> [PROBLEM]
Copy each line below in which the string "atomic" occurs.

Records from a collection
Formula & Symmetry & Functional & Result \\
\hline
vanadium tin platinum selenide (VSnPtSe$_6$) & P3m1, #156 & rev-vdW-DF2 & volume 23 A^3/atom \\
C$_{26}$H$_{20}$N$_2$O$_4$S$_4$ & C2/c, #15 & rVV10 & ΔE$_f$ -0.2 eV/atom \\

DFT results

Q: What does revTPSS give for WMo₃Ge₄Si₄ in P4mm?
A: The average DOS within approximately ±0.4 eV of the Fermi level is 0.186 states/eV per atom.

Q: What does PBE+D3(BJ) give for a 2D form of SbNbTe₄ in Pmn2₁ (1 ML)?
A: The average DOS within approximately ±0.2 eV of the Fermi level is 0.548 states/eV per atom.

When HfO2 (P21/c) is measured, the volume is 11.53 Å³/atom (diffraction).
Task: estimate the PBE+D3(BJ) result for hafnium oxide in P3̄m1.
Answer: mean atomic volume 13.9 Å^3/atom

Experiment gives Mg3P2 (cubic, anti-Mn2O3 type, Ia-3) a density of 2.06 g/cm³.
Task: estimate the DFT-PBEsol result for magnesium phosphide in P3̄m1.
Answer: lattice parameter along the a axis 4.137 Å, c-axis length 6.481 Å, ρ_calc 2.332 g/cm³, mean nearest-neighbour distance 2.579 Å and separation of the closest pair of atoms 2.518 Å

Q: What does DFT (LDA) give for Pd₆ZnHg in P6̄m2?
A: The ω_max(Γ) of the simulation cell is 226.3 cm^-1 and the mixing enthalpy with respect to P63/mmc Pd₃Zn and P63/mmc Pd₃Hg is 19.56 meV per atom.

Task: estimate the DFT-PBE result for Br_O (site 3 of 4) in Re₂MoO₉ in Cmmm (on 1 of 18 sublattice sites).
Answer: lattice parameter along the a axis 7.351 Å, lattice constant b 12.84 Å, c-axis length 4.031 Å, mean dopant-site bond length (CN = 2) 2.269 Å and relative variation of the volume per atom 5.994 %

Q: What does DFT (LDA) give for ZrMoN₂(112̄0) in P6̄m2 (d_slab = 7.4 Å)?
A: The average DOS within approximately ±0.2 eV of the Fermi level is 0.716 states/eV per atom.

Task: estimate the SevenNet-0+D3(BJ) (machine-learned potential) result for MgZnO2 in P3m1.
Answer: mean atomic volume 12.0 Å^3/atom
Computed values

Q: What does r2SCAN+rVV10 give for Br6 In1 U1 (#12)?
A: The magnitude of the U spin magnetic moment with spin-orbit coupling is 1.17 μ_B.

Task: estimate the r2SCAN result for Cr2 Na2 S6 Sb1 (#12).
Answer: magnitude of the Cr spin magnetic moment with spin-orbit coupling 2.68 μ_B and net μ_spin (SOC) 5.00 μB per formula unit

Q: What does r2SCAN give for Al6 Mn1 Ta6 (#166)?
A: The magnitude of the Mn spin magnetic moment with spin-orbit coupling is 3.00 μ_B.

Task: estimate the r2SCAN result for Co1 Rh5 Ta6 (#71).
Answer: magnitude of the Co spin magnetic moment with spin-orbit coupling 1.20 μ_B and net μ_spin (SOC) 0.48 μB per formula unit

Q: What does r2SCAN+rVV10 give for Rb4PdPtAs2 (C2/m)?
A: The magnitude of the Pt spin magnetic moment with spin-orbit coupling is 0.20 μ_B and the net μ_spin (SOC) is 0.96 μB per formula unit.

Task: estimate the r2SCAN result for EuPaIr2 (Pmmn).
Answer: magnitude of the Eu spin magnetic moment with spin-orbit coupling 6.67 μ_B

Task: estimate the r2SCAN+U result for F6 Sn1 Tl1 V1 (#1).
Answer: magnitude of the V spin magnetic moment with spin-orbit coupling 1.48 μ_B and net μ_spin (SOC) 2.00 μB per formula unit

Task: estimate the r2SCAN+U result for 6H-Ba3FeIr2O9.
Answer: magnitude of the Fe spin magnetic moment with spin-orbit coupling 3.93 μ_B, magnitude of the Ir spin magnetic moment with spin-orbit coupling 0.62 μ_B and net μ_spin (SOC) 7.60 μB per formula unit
* * *
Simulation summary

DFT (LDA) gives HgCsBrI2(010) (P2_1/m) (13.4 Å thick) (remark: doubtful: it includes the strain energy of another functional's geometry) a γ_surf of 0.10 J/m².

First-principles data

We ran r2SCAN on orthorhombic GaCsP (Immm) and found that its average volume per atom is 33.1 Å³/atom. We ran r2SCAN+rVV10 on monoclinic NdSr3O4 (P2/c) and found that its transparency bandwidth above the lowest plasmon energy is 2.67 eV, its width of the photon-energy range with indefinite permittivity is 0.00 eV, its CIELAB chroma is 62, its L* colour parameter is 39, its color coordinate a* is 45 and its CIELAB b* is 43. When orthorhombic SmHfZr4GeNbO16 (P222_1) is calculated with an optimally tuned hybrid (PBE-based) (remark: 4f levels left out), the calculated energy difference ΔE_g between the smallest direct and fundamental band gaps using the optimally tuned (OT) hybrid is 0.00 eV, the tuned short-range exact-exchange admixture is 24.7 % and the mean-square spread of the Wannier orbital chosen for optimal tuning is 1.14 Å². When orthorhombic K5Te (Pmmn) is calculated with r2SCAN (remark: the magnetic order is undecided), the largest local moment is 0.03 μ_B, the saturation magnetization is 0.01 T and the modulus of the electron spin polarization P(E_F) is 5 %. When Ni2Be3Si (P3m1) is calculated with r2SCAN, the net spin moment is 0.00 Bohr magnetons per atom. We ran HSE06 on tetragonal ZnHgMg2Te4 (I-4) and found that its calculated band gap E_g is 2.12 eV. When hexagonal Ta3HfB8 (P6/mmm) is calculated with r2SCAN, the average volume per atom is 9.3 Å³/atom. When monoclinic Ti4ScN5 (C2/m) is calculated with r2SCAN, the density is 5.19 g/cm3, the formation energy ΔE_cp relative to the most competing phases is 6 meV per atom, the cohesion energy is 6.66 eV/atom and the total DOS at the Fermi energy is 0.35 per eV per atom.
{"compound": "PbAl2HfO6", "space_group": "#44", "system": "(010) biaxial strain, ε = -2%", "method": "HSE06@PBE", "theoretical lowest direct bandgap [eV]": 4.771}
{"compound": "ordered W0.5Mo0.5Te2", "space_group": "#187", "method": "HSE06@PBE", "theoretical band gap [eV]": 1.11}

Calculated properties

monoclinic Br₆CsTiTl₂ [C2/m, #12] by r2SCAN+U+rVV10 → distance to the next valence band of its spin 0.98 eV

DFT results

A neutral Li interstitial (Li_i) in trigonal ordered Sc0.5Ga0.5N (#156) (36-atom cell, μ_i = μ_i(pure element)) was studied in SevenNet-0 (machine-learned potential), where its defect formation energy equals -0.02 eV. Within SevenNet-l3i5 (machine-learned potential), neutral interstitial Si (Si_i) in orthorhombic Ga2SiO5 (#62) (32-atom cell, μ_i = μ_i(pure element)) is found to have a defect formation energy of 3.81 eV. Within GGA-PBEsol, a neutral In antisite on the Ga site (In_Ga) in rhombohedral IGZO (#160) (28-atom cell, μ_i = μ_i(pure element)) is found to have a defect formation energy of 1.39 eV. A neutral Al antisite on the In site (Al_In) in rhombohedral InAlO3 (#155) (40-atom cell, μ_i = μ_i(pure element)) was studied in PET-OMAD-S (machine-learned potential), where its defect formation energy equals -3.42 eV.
--
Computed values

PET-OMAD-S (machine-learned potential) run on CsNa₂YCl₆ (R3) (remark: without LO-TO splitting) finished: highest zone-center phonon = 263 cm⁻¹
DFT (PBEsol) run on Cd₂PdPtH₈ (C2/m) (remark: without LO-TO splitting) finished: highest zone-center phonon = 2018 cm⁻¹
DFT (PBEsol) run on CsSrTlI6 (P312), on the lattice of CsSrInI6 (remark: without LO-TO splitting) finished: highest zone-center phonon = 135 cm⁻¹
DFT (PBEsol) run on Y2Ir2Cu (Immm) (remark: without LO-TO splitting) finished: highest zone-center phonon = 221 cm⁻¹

> [RESPONSE FOR THIS EXERCISE]
Answer: mean atomic volume 13.9 Å^3/atom
Answer: mean atomic volume 12.0 Å^3/atom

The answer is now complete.